There is obviously no invisible hand to control the system.

This has resulted in the "absurdity" of overproduction and overcapacity to produce everything from textiles to computer chips. The result is cut-throat and increasingly bitter competition between corporations. Companies are constantly looking for cheaper methods of production


bschlog’ writes in Bbbbblllllbbblblodschbg (16 September) HERE:
“Adam Smith: made of fail”

“As the subprime mortgage crisis tumbles more and more dominos, it’s becoming clearer that, in fact, corporations need the visible hand of government to keep them from spinning out of control. Free marketeers be damned. The evidence is against them.”

What do these posts have in common? They have all been sold the myth of the Invisible Hand and labelled Adam Smith.

No doubt replicated all over the place in the midst of the present financial turbulence, ensuring that the chickens are homeward bound to roost.

Correspondents regularly ask me why I bother repudiating the invisible hand as being related to Adam Smith’s authorship, when I am not charged with misunderstanding the metaphor (even by distinguished scholarly colleagues).

Well, modern economists created a stick with which to beat those who doubted the significance of general equilibrium models or who challenged the alleged mystical (even divine) workings of commercial economies that somehow (never explained) ensured it produced the optimum outcome for the public good because, they assert with absolutely no evidence Adam Smith said so.

Now the believers and those who oppose markets on principle (strange, given the universal poor results, both personal and in terms of the public good of these tried and untried alternatives) are using the trumpeted myth of the invisible hand (which had nothing to do with Adam Smith on how markets work) to beat back the defenders of markets as better able to deliver what people want than politicians, single-issue campaigners, and anger-driven reformers.

There are many roles for the state, as Adam Smith acknowledged and which I regularly remind readers of on Lost Legacy.

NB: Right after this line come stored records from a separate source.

* Ru2Al3 (space group I4/mmm), -4.5% biaxial strain in the (110) plane: r²SCAN density of states within about 0.2 eV of the Fermi level 0.224 states/eV per atom, energy relative to the unstrained cell 80.77 meV/atom, mean in-plane stress, positive in tension -23.64 GPa
* AgAl4Cu2 (space group I4/mmm), in the unit cell of RhCu2Al4: LDA density of states within about 0.2 eV of the Fermi level 0.275 states/eV per atom
* Al8Ga (space group I4/mmm): LDA density of states within about 0.2 eV of the Fermi level 0.416 states/eV per atom
* Ni2CuSn (space group I4/mmm): r²SCAN density of states within about 0.2 eV of the Fermi level 0.544 states/eV per atom, mean Fermi velocity 5.354 10⁵ m/s
* FePtRhV (space group Pmmm), ε_[001] = +1%, uniaxial: LDA (remark: doubtful) density of states within about 0.2 eV of the Fermi level 0.677 states/eV per atom, mean Fermi velocity 3.162 10⁵ m/s, spin polarisation near the Fermi level -51.96 %, largest spin moment on one atom 2.416 μB
* Pt3Ti2 (space group C2/m): AM05 density of states within about 0.2 eV of the Fermi level 0.849 states/eV per atom
* AlTi (space group P-6m2): PBEsol density of states within about 0.2 eV of the Fermi level 1.268 states/eV per atom, mean Fermi velocity 2.921 10⁵ m/s
* MnTe4Ti (space group P-3m1): MN15-L density of states within about 0.2 eV of the Fermi level 0.433 states/eV per atom, spin polarisation near the Fermi level 76.61 %, largest spin moment on one atom 4.143 μB
* Cu3HfS4 (space group P-43m): optB88-vdW (remark: doubtful: the average over energy may be far from the value at the Fermi level itself, and can even change the other way) density of states within about 0.2 eV of the Fermi level 1.014 states/eV per atom
* Si2V (space group Fddd), in the unit cell of TiSi2: PBEsol density of states within about 0.2 eV of the Fermi level 0.620 states/eV per atom
* AlCuMo (space group Fmmm): HSE06 density of states within about 0.2 eV of the Fermi level 0.326 states/eV per atom
* Si4TaV (space group Cm): PBEsol density of states within about 0.2 eV of the Fermi level 0.545 states/eV per atom, Drude plasma energy (mean over directions) 4.067 eV, resistivity times mean free path, ρλ (mean over directions) 13.44 10⁻¹⁶ Ω m²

First-principles data

Calculations on an orthorhombic Ag$_2$CuSb(100) slab (Pmn2$_1$) (9.2 Å thin film) with WC yield a density of states within about 0.2 eV of the Fermi level of 0.193 states/eV per atom.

According to EAM (force field), Ag2AlCo (space group P3m1, trigonal) has a lowest optical-branch frequency at the BZ center (negative for an imaginary mode) of 54.55 cm⁻¹. According to LDA, GaIn3Se2Te2 (space group P3m1, trigonal) (remark: doubtful: it includes the strain energy of another functional's geometry) has an E_f of -0.36 eV/atom. At the PBE level, thortveitite-type As2Mg2O7 shows an E_f of -1.79 eV/atom. At the r2SCAN level, a sheet of Mo2S3Se (-1.2% biaxial strain in its plane) (remark: doubtful) shows an ionization energy of 6.14 eV.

Computed values

We ran GLLB-SC on a sheet of Hf2SSe3 (Pm) (1 layer) and found that its calculated smallest direct gap is 1.545 eV. Experiment gives bulk Hf2SSe3 (alloy, P-3m1) a band gap of 1.35 eV (300 K, optical absorption edge).

When a (10-10)-oriented 4H-ZnSe surface (P63mc) (d_slab = 10.4 Å) is calculated with HSE06@PBE, the calculated smallest direct gap is 2.426 eV. Experimentally, bulk ZnSe (cubic, F-43m) has a band gap of 2.6 eV.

Computed values

Calculations on CdMnTe$_{2}$ [Cm] with HSEsol yield a magnetic moment of 0.00 μB per atom. With LDA, we obtain for Al$_{2}$PAs [P$\bar{4}$m2] a conduction-band effective mass of 0.29 m_0. With r²SCAN, we obtain for NiAg [R-3m] (+2% biaxial strain in the (11-20) plane) a DOS at E$_{F}$ of 0.989 states/eV per atom and an average Fermi velocity of 3.410 10⁵ m/s. Calculations on TiWC [P3m1] with PBEsol yield a mass density of 10.96 g/cm^3, an avg. NN distance r$_{NN}$ of 2.104 Å, a unit-cell edge length a of 2.983 Å, a unit cell dimension c of 4.792 Å and an average W-site bond length (3 nearest neighbors) of 2.118 Å. With PBEsol, we obtain for stannite CuZn$_{2}$GaS$_{4}$ (-1% [001] uniaxial strain) a volume per atom of 18.7 Å3/atom. Experimentally, unstrained CuZn2GaS4 (I-42m) has a volume of 19.03 Å³/atom (299 K, diffraction). Calculations on IrPtGeSi [P21/m] (-1.5% uniaxial strain along [010]) with MACE-MPA-0 (machine-learned potential) yield a strain energy E$_{s}$ of 1.396 meV per atom and an axial stress under uniaxial loading (tensile positive) of -1.937 GPa. Calculations on ZrTaTi$_{2}$Si$_{4}$ [Cmmm] (+1% [100] uniaxial strain) with PET-OMAD-S (machine-learned potential) yield a volume per atom of 15.4 Å3/atom. Calculations on Y$_{2}$In$_{2}$AlGaN$_{6}$ [Pm] with MACE-MPA-0+D3(BJ) (machine-learned potential) yield a bulk modulus B of 169 GPa.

Computed values

Bi₂SrTe₄ [R3̄m] was studied in HSE, where its calculated least direct gap equals 0.99 eV.
Within HSE, GeMoO₄ [I4₁md] is found to have a calculated least direct gap of 1.10 eV and a density of 6.25 g/cm³.
Within HSE, Dy₂S₅Zr [Pnma] (remark: 4f levels left out) is found to have a calculated least direct gap of 2.01 eV and a calculated band gap with spin-orbit coupling of 1.98 eV.
Within r2SCAN+U, Ba₅Cr₅O₁₄ [P3̄m1] is found to have a calculated least direct gap of 0.21 eV and a calculated band gap with spin-orbit coupling of 0.21 eV.
α-PbO2-type SnO2 [Pbcn] was studied in r2SCANh, where its calculated least direct gap equals 3.09 eV and its density equals 7.11 g/cm³. In the lab, SnO2 (Pbcn) shows a band gap of 3.74 eV (film, optical transmission). In the lab, SnO2 (cassiterite (rutile type), P42/mnm) shows a density of 6.8 g/cm³.
K₂Se₃Zr [Cmc2₁] was studied in HSE, where its calculated least direct gap equals 2.28 eV.
Within HSE, AsDyTe [Pnma] (remark: 4f levels left out) is found to have a calculated least direct gap of 0.67 eV.
Within HSE, O₈SnW₂ [P2/c] is found to have a calculated least direct gap of 4.43 eV, a calculated band gap with spin-orbit coupling of 4.34 eV, a density of 7.53 g/cm³ and an energy above competing phases of 81 meV/atom.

Calculated properties

Calculations on rhombohedral MgHgZn2S4 (R3m, #160) with DD-RSH-CAM+SOC yield a calculated minimum direct energy gap of 2.446 eV.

He was not opposed to state intervention in serious emergencies, and example of which you can read in his writings on the free trade in corn and his clear statements in favour of public intervention when corn markets are severely disrupted, often by cack-handed politicaly motivated ‘anti-dearth’ programmes that often initiate the famines they seek to avoid, Book IV, Wealth Of Nations).

In the storm of anti-market hysteria that builds up when events overrun normality we should quietly explain how economies work, how they recover, and what those politicians, who smugly believe that a week is a ‘long time’, are doing to make things worse, unintentionally of course.

All taxpayers’ money that governments mobilise to ‘support’ the economy originate in the commercial sector. If that dies, the economy dies – witness Zimbabwe; witness the release of commercial behaviours in India and China, as the state has pulled back from doing what it is not very good at; and witness how commercial actions of profitable businesses overcome the fall-out from banks in trouble (compare HBOS-Loyds TSB with the dragged-out saga of Northern Rock).

Maybe, economists should concentrate on how markets work and not on mythical nonsense about invisible hands (and that other nonsense of the visible hands of governments).